→ **Exercise goal**: Using the listing below, set down exactly the lines starting at the line that contains "ΔEf 0.38 eV" and ending at the line that contains "strain along [100]", both included, and no others.

→ **Data to use**:
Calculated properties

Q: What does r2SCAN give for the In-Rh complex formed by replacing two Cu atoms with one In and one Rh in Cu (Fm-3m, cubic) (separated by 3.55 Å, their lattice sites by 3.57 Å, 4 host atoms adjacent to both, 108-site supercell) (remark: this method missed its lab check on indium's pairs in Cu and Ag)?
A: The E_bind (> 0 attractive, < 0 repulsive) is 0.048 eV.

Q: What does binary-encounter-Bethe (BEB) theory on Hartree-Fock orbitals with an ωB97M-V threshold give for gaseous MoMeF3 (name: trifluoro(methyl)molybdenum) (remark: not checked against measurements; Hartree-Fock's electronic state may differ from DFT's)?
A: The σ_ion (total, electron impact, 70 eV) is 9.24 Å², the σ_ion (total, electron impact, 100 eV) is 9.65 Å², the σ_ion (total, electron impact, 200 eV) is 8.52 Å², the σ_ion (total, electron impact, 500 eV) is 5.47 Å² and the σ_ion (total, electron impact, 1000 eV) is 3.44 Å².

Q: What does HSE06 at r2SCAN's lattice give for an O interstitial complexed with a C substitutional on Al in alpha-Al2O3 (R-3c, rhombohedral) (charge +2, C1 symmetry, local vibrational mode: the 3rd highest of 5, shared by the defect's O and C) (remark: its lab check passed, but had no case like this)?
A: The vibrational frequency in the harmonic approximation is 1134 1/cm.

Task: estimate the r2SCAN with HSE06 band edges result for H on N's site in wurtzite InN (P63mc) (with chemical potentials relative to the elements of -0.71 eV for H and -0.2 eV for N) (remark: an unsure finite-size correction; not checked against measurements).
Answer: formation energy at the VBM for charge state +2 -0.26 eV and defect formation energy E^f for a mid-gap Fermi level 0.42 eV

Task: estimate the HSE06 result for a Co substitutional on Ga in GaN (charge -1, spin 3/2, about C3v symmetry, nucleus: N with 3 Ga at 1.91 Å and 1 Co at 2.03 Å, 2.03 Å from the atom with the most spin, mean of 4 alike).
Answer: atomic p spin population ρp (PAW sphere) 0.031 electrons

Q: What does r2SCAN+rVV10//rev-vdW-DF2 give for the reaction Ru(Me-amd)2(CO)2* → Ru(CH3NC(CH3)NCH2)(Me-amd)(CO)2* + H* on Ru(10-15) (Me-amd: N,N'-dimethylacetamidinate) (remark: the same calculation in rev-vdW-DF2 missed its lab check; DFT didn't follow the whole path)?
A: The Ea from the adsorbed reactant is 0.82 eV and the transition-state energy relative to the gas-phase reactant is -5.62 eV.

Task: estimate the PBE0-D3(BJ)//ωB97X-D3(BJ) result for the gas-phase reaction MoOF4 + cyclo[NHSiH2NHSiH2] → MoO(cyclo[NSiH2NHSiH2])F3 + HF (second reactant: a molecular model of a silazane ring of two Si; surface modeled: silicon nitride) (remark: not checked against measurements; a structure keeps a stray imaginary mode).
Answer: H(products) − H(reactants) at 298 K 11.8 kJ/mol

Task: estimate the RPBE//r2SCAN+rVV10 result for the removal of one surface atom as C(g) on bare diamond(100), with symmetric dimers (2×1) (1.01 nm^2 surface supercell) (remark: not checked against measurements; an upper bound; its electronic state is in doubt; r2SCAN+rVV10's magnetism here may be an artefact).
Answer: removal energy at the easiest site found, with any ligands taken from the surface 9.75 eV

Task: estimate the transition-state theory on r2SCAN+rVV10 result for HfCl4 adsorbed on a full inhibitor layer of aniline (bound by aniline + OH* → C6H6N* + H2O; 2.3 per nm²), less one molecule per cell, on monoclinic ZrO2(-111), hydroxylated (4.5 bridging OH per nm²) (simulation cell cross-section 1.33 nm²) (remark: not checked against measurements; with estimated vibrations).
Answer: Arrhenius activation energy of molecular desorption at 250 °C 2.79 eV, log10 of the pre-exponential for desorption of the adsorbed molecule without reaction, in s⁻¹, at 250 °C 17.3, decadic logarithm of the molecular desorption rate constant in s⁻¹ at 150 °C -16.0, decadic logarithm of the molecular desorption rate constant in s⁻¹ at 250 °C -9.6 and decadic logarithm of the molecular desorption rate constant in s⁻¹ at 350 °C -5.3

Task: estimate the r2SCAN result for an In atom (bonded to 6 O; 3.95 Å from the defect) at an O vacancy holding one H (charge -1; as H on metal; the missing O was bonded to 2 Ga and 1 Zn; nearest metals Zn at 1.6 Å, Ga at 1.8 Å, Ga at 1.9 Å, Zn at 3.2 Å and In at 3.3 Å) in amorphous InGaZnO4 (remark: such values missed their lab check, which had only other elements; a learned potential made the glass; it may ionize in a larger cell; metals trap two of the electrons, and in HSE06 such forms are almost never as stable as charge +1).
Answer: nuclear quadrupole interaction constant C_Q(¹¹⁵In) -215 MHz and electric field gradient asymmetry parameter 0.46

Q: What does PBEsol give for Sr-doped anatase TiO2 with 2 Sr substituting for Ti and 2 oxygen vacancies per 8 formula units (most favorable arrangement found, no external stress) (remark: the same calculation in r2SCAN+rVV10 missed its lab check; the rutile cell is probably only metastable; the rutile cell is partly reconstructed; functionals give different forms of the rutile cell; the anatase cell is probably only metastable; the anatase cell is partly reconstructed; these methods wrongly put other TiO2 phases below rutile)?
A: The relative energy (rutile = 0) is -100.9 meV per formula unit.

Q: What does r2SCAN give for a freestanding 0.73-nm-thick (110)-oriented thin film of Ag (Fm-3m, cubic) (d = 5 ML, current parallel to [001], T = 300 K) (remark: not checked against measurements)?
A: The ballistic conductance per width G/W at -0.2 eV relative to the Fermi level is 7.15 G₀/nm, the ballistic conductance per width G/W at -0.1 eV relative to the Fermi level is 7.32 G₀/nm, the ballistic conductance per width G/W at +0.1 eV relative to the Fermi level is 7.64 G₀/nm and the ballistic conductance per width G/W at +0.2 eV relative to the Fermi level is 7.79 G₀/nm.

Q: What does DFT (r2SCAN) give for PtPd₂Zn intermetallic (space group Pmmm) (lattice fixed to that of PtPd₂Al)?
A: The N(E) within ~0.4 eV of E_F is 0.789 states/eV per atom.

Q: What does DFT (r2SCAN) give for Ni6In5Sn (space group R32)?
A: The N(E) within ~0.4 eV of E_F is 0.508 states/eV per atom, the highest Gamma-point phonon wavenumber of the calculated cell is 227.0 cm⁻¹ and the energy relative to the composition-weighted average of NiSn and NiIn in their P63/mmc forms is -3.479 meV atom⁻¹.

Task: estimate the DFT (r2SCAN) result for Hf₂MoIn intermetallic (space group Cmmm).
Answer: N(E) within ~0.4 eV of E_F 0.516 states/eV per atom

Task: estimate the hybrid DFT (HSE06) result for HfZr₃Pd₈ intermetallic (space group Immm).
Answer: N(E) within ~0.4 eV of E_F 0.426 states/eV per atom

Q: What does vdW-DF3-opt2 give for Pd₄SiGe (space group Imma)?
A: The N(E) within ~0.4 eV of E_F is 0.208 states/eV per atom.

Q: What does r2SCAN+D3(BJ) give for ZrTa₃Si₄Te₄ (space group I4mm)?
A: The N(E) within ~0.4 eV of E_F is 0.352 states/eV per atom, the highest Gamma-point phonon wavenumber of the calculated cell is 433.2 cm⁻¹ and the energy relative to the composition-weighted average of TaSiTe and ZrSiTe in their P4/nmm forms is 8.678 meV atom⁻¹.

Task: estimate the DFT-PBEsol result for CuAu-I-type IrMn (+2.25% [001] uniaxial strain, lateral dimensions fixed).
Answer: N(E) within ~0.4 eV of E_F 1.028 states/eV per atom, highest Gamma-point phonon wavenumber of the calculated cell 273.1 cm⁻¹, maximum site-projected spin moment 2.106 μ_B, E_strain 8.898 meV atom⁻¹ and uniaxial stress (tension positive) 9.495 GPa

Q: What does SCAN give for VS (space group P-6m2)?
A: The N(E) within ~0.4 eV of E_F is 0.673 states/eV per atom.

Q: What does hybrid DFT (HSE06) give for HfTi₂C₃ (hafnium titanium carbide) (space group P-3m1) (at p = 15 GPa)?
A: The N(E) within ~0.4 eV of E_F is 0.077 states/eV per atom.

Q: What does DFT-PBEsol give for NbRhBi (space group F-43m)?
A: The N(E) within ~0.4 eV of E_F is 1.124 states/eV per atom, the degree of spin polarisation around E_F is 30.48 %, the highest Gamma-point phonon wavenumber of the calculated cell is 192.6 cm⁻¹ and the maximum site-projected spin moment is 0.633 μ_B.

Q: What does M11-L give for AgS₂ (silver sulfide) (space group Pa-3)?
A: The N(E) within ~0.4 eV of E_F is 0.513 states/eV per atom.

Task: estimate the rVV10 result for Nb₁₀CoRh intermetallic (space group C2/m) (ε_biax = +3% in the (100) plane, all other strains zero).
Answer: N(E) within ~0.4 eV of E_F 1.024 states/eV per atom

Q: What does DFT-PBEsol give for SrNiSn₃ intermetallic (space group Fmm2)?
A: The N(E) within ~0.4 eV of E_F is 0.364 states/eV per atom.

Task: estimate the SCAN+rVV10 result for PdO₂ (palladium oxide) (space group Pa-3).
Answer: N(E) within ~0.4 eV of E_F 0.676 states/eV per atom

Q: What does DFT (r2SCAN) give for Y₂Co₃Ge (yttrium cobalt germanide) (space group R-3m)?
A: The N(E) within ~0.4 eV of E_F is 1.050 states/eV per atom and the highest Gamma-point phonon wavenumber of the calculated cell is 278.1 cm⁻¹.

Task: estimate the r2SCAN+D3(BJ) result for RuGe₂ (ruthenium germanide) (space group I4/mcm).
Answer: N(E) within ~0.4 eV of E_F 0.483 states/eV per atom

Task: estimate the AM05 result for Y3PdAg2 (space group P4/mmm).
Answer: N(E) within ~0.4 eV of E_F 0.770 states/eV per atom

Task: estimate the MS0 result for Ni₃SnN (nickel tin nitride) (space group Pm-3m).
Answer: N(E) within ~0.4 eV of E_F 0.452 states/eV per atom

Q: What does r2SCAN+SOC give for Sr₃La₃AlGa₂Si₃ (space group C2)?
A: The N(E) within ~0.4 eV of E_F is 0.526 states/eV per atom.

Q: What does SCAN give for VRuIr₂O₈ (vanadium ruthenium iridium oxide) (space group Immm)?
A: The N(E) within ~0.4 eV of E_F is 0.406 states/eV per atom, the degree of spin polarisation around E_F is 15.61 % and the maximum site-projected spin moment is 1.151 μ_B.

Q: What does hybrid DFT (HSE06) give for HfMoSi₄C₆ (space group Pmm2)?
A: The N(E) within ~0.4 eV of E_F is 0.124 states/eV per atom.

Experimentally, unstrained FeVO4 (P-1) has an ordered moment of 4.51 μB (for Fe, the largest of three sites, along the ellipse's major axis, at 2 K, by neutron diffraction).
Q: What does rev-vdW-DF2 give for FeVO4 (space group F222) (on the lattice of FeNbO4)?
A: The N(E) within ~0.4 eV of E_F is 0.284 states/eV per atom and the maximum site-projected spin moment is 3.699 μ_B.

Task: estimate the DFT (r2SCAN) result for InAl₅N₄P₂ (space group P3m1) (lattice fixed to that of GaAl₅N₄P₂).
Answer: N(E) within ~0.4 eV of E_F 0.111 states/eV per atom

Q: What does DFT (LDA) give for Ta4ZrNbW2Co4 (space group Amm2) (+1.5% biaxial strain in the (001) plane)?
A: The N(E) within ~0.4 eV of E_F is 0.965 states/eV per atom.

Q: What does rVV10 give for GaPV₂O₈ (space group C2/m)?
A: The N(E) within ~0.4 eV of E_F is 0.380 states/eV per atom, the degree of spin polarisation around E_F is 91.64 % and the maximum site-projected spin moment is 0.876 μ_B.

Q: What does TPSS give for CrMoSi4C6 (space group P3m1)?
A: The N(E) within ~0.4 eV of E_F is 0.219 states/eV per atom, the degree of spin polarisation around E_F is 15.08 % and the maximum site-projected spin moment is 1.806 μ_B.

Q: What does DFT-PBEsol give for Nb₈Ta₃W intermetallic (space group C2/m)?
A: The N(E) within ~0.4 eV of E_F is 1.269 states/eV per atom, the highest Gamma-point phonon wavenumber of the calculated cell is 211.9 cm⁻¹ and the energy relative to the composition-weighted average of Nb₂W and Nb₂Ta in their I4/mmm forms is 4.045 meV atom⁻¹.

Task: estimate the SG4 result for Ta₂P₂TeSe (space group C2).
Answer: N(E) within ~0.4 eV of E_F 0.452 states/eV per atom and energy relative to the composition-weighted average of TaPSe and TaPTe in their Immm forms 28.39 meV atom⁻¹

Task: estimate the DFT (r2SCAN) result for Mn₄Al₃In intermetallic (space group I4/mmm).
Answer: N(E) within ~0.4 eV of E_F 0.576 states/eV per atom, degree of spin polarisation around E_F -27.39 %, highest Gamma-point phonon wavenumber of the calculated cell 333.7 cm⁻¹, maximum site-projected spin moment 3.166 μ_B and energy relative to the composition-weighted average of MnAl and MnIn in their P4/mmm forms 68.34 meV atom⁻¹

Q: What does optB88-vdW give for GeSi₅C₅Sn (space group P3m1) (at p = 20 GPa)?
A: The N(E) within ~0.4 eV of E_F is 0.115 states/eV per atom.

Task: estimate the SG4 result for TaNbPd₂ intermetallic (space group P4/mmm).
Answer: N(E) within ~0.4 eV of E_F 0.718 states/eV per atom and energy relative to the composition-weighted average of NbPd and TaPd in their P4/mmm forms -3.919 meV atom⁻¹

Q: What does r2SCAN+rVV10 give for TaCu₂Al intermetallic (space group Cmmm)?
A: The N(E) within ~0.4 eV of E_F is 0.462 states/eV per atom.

...

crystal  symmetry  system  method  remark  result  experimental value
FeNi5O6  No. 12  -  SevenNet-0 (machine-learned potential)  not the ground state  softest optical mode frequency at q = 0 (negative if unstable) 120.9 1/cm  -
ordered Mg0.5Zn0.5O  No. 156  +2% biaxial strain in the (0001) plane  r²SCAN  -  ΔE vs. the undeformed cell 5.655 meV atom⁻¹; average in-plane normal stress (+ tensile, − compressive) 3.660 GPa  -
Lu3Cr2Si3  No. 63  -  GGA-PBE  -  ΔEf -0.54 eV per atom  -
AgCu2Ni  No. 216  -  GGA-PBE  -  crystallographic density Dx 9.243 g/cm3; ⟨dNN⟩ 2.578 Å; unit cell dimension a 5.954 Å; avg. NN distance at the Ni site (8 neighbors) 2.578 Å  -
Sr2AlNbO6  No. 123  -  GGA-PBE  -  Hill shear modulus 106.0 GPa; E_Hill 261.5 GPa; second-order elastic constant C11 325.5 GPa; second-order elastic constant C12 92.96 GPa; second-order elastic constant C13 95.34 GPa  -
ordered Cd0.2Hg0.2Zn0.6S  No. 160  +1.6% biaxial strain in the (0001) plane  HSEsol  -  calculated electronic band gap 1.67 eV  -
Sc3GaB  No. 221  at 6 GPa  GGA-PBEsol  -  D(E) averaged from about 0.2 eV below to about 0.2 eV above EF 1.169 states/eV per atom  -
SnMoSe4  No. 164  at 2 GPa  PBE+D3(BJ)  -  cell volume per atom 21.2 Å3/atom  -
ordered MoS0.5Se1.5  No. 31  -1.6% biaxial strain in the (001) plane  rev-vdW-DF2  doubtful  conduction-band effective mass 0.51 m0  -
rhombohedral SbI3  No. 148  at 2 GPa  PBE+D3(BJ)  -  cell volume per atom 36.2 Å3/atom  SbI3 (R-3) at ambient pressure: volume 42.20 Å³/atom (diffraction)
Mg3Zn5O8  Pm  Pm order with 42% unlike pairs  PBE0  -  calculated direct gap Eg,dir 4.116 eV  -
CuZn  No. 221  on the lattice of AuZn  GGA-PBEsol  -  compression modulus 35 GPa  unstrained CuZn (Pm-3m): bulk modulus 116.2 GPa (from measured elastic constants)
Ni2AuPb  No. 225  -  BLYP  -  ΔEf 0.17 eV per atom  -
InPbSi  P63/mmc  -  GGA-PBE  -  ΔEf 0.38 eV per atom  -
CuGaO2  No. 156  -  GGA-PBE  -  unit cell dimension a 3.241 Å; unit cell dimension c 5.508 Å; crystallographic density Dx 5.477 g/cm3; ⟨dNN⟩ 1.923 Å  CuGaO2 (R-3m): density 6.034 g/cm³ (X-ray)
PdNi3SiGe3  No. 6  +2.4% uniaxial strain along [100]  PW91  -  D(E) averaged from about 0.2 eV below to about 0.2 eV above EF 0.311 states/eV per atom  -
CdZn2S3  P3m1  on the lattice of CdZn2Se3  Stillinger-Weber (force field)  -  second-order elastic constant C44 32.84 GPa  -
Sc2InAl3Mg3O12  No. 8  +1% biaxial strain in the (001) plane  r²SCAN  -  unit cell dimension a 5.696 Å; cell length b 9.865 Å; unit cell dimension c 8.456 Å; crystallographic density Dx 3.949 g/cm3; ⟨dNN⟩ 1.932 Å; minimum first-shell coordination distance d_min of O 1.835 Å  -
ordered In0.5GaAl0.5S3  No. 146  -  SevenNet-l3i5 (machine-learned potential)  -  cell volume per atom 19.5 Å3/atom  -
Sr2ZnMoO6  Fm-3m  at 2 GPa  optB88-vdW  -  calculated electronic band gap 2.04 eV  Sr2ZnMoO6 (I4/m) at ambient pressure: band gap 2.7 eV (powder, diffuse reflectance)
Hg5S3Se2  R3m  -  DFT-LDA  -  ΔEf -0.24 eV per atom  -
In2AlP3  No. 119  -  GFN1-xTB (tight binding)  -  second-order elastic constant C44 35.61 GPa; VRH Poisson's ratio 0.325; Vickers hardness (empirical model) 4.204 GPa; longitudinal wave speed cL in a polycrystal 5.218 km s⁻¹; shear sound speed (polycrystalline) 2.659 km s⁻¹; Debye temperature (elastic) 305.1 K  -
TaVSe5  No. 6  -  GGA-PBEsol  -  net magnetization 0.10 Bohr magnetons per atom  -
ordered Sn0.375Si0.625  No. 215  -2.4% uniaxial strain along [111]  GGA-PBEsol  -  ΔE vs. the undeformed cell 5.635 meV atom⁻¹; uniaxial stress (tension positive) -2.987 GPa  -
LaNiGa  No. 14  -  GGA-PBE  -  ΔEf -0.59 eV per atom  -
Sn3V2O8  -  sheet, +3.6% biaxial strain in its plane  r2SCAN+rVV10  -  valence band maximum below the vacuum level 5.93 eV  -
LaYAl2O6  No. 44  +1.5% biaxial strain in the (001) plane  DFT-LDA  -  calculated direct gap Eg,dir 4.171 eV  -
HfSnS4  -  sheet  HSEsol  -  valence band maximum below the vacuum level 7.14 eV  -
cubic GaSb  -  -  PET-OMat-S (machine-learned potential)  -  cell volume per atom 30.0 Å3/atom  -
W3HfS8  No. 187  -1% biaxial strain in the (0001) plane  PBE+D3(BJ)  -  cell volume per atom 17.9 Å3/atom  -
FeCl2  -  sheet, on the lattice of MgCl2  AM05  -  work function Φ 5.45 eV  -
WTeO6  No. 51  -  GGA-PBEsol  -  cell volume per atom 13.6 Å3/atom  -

==

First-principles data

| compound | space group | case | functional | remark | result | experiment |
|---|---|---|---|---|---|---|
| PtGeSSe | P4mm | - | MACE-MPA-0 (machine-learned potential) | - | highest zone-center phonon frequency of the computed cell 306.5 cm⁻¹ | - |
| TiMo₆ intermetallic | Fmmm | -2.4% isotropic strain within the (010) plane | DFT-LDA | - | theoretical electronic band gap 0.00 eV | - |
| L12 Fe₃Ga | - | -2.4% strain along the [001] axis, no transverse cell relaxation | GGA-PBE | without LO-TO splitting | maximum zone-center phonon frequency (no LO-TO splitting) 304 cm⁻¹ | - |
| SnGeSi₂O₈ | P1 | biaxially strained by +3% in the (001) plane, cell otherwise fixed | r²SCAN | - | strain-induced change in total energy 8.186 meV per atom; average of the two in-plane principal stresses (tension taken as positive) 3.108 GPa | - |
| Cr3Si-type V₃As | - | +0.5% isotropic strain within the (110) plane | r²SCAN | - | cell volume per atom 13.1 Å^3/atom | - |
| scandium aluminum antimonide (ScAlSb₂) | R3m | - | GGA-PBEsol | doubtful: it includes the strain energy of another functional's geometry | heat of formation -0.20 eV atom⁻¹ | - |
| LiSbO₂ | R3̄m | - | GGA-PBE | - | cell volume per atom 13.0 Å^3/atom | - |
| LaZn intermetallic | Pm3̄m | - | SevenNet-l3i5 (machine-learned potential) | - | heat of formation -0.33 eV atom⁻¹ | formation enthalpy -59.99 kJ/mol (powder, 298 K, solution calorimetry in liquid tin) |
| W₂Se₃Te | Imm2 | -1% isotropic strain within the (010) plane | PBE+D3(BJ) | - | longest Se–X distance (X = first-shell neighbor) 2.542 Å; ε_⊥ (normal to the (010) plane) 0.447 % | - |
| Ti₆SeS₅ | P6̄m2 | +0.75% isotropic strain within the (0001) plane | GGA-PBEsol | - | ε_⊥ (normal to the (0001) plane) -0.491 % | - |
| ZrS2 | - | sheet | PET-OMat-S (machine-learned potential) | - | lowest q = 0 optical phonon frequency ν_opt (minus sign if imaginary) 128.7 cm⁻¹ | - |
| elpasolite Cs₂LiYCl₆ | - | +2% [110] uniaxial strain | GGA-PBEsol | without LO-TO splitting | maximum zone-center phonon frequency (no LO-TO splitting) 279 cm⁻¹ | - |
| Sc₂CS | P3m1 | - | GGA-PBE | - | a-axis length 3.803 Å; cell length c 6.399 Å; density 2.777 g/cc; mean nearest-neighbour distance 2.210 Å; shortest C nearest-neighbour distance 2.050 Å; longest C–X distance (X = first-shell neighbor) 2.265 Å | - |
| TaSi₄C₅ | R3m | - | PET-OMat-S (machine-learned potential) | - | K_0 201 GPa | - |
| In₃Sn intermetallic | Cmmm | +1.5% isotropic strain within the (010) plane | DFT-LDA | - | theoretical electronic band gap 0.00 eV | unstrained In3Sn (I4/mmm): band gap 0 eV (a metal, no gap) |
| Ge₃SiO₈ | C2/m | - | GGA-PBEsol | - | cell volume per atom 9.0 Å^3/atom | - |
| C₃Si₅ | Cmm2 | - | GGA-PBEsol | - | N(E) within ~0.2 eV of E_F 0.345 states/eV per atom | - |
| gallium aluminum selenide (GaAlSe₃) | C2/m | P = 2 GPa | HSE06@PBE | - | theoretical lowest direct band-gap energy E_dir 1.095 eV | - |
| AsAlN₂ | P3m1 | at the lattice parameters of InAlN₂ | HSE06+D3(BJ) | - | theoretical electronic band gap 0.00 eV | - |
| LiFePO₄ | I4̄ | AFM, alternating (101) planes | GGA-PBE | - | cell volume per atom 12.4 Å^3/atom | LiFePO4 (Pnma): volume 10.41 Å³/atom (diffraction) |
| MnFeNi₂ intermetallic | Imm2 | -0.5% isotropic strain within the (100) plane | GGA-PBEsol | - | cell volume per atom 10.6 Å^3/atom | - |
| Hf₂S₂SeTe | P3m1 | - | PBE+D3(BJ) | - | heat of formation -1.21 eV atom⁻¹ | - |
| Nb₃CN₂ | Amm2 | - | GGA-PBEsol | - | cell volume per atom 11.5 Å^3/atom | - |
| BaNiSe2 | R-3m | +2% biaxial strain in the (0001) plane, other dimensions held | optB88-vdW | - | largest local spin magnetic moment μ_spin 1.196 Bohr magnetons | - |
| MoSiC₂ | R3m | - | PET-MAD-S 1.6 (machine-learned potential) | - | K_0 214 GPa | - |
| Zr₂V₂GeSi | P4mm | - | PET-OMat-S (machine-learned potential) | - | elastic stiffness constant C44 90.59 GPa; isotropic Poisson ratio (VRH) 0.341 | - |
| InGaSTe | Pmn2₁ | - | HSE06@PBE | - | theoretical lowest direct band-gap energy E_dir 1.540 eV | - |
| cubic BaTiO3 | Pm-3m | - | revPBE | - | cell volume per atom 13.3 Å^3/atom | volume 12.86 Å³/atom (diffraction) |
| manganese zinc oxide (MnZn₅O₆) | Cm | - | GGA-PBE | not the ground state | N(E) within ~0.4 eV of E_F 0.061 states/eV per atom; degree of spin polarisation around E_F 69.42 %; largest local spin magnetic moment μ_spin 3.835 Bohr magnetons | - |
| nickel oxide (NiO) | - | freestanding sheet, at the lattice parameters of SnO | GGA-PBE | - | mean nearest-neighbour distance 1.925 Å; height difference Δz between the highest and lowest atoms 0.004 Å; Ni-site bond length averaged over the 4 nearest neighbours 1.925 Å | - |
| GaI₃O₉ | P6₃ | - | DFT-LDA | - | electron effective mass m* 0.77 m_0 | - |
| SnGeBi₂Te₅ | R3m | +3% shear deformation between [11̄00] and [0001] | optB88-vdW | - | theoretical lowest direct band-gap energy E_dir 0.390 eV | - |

→ **Exercise solution**:
InPbSi  P63/mmc  -  GGA-PBE  -  ΔEf 0.38 eV per atom  -
CuGaO2  No. 156  -  GGA-PBE  -  unit cell dimension a 3.241 Å; unit cell dimension c 5.508 Å; crystallographic density Dx 5.477 g/cm3; ⟨dNN⟩ 1.923 Å  CuGaO2 (R-3m): density 6.034 g/cm³ (X-ray)
PdNi3SiGe3  No. 6  +2.4% uniaxial strain along [100]  PW91  -  D(E) averaged from about 0.2 eV below to about 0.2 eV above EF 0.311 states/eV per atom  -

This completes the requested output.